WECC’s 10-Year Regional Transmission Plan examines what the area might look like soon, factoring in options, choices and scenarios.
“The plan provides insights on reliability, costs, environmental impacts and water usage using a set of consistent assumptions and an open, stakeholder-drive process,” Nickell said. “This has not been done before.”
While developing this plan, WECC allowed for that consistent set of assumptions, including the assumption that all 44 regional transmission projects identified in its foundational projects list will be completed by 2020.
If that remains on track, WECC expects the area will have sufficient transmission capacity to meet load and renewable portfolio standard requirements during the next 10-year planning period. WECC wants a second look at two transmission pathways (from Montana to the northwest with Path 8 and some Pacific interties with Path 65 and Path 66).
WECC is planning for the next cycle. Information will be released in 2013. In addition, the council leads the Western Interconnection Synchrophasor Program (WISP), another DOE-funded smart grid initiative that looks at system vulnerabilities on the Western bulk electric system. That program is scheduled for full implementation by April 2013, Nickell said.
Other programs are in the works with ARRA funding.

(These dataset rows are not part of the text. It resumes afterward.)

DFT results

r2SCAN+U gives a neutral V vacancy in VSiO3 (C2/c) (V-rich) a formation enthalpy of 1.68 eV.
r²SCAN predicts that the (101̄0) surface plane of strontium zirconium nitride SrZr₂N₃ (P6₃/mmc) has a surface energy γ of 1.32 J m⁻².
HSE06, as a correction to r2SCAN+rVV10 predicts that the (010) surface plane of bismuth manganese oxide BiMnO₅ (C2/c) has an ionization energy (HSE06) of 7.49 eV and a HSE06 electron affinity of the most stable surface of 6.04 eV.
r²SCAN gives the (311) surface plane of magnesium titanium oxide Mg₆TiO₈ (Fm3̄m) a molecular H₂ adsorption energy (DFT, r2SCAN) of -0.20 eV.
r²SCAN predicts that the lanthanum titanium oxide La₄Ti₃O₁₂ (P3̄) has an incompressibility of 149 GPa.
r2SCAN+U gives the titanium tungsten oxide Ti₂₁W₂O₄₈ (Amm2) a volume per atom of 10.7 Å^3/atom.
r2SCAN+rVV10 gives the (110) surface of AgCuIn2Te4 (I-42m) (remark: may be polar) a surface energy γ of 0.54 J m⁻².
r2SCAN+D4 predicts that Fr₃SbTe₃ (Pnma) has an incompressibility of 9 GPa.
r²SCAN predicts that the strontium gold tin selenide SrAu₂SnSe₄ (C222₁) has a G of 8 GPa and a Young's modulus of 23 GPa.
r²SCAN gives the (001) surface plane of Ta₃W₂Au₄ intermetallic (I4/mmm) a surface energy γ of 1.18 J m⁻².
r²SCAN gives tetragonal Pb₃O₄ a calculated band gap of 1.53 eV. As measured, it has a band gap of 2.25 eV (red lead).
r²SCAN predicts that Mn4Ni9Hg6 (P4/m) has a site magnetic moment (max.) of 3.70 Bohr magnetons, a Js of 0.85 T, an absolute spin polarisation at the Fermi level of 3 % and an energy by which FM order is favored over the best competing order of 5 meV per magnetic atom.
r²SCAN gives PdO2 (P63mc) a volume per atom of 11.8 Å^3/atom.
r²SCAN predicts that the strontium germanide SrGe (P2₁2₁2₁) has a volume per atom of 28.6 Å^3/atom. Experiment gives SrGe (Cmcm) a volume of 28.46 Å³/atom (diffraction).
r2SCAN+rVV10 gives ordered CuNbSe₁.₅S₀.₅ (P2₁/c) a volume per atom of 18.0 Å^3/atom.
r²SCAN predicts that the (001) surface plane of Ba₂Y₂Ni₄Ir₃ intermetallic (C2/m) (spin-paired calculation) has a surface energy γ of 0.07 J m⁻².
r²SCAN predicts that calcite-type InBO₃ has a density of 5.50 g/cm3, an energy relative to competing phases of -90 meV/atom and an E_coh of 5.71 eV atom⁻¹.
r²SCAN gives the strontium tin fluoride SrSnF₆ (R3̄) an electron density-of-states effective mass of 0.64 m_e, a hole density-of-states effective mass of 45.40 m_e, an electron effective mass in the lightest direction of 0.60 m_e, an electron effective mass in the heaviest direction of 0.68 m_e, an energy separation between the CBM and the opposite-spin conduction band edge of 0.00 eV and a minimum energy spacing between the highest and second-highest valence bands near the band edge of 0.00 eV.
GGA-PBEsol predicts that Pt4Al (P4/m) has a density of 18.28 g/cm3, an energy relative to competing phases of 29 meV/atom and a Fermi-level density of states of 0.92 per eV per atom.
r2SCAN+rVV10 gives CsBI₄ (F4̄3m) a G of 4 GPa and a Young's modulus of 11 GPa.
r²SCAN predicts that the manganese boride MnB₃ (C2/m) has a density of 4.79 g/cm3, an E_coh of 5.62 eV atom⁻¹ and a Fermi-level density of states of 0.169 per eV per atom.
r²SCAN predicts that Ti3CdB5 (P-3m1) has a formation energy per atom of -0.94 eV atom⁻¹.
r²SCAN predicts that the thorium aluminum carbide ThAl₄C₄ (P3̄m1) has a calculated band gap of 0.06 eV.
r²SCAN predicts that the (0001) surface of Hg4Hf5N4 (P63/mmc) has a surface energy γ of 0.48 J m⁻².
a learned potential, on slabs that it relaxed and DFT didn't predicts that GaReO5 (I-4) has an area-weighted surface energy of the Wulff shape (MLIP-relaxed slabs, no DFT relaxation) of 0.38 J m⁻², a percentage area of the dominant form in the equilibrium habit, from slabs optimised with a machine-learned interatomic potential and not DFT of 69 %, a Wulff shape flatness (MLIP-relaxed slabs, no DFT relaxation) of 1.35, an elongation of the equilibrium crystal shape from slabs relaxed with a machine-learned potential rather than DFT of 1 and a sphericity Ψ of the Wulff construction from slabs optimized with a machine-learned interatomic potential and not with DFT of 0.90.
r²SCAN gives SrTi2RuSb (P4/nmm) a G of 40 GPa and a Young's modulus of 100 GPa.
r2SCAN+rVV10 gives KCuHfTe2S (Cmcm) a G of 25 GPa and a Young's modulus of 62 GPa.
r2SCAN+rVV10 gives the lithium chromium oxide Li₂Cr₂O₇ (P1̄) a formation energy per atom of -1.99 eV atom⁻¹.
r2SCAN+rVV10 gives ordered CdTe₀.₇₅S₀.₂₅ (R3m) a formation energy per atom of -0.55 eV atom⁻¹.
r²SCAN gives Mg₁₄Cd₆Zn₁₄SnSe₃₅ (111̄) (Cm) (remark: may be polar) a surface energy γ of 0.59 J m⁻².
r2SCANh predicts that Bi₄Ge₅O₁₄(BO₃)F (Pm) has a magnetic moment of 0.00 Bohr magnetons per atom.
r2SCAN+U gives the (311̄) surface plane of hafnium titanium oxide Hf₂TiO₆ (P2₁/c) a surface energy γ of 1.05 J m⁻².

Synchrophasors could leap the U.S. grid way ahead of the current game. Now, monitoring technology is slow. Using phasor measurement units (PMUs), utilities could record information from a line at the rate of 30 to 120 times per second—about 100 times faster than today’s technology.
The term synchrophasor is “a calculated measurement of the magnitude and phase angle of voltage or current between two points on the grid, time-synchronized against GPS,” said Alison Silverstein, North American Synchrophasor Initiative (NASPI) project manager. ASPI is a voluntary organization to promote synchrophasor adoption.
There are many benefits to the PMUs’ time-stamp of each measurement. Put together across a region and a time period, these stamps give an accurate overview of the whole system. NASPI and others have likened the overview to an MRI for the grid.
SGIG funding has launched 10 synchrophasor projects since the awards were announced in 2009. The projects involve 57 utilities and grid operators and 850 networked PMUs. (The DOE estimates that by 2013 PMUs will be at work in nearly all U.S. regions.) Together the projects make up the largest synchrophasor effort undertaken, according to NASPI and the DOE.
Before SGIGs, the U.S. had installed some 250 PMUs, many of them what NASPI labels “research-grade.” The data quality was inconsistent, and maintenance on the units wasn’t always at the top of a utility’s list.
Silverstein said SGIGs have pushed manufacturers to better production-grade PMUs built for industry hurdles. In addition, SGIGs have made executives more aware of other PMU projects, as well as their own, engaging the executives in the process. SGIGs also upped the speed limit on that road to a future smart grid, she said.
“Before SGIG, our road map called for a 10-plus year synchrophasor deployment effort,” Silverstein said. “Today, we’re looking at half that time or less.”
The ARRA funding for regional PMU deployment has been huge, she said. The acceleration of PMUs from this project could mean 1,000 deployed across North America by 2014, feeding high-speed data about grid conditions into control rooms across the grid.
Phasor data will let operators manage the grid “with greater reliability, help them identify and avert potential reliability problems before they get out of control, and help to integrate intermittent renewable generation while getting more transmission out of the grid we’ve got,” she said.
ARRA funding might not have started smart grid efforts for utilities and transmission entities, but it boosted applications, integration and scope with each project. ARRA beefed up distribution and transmission sides of smart grid development during the past two years.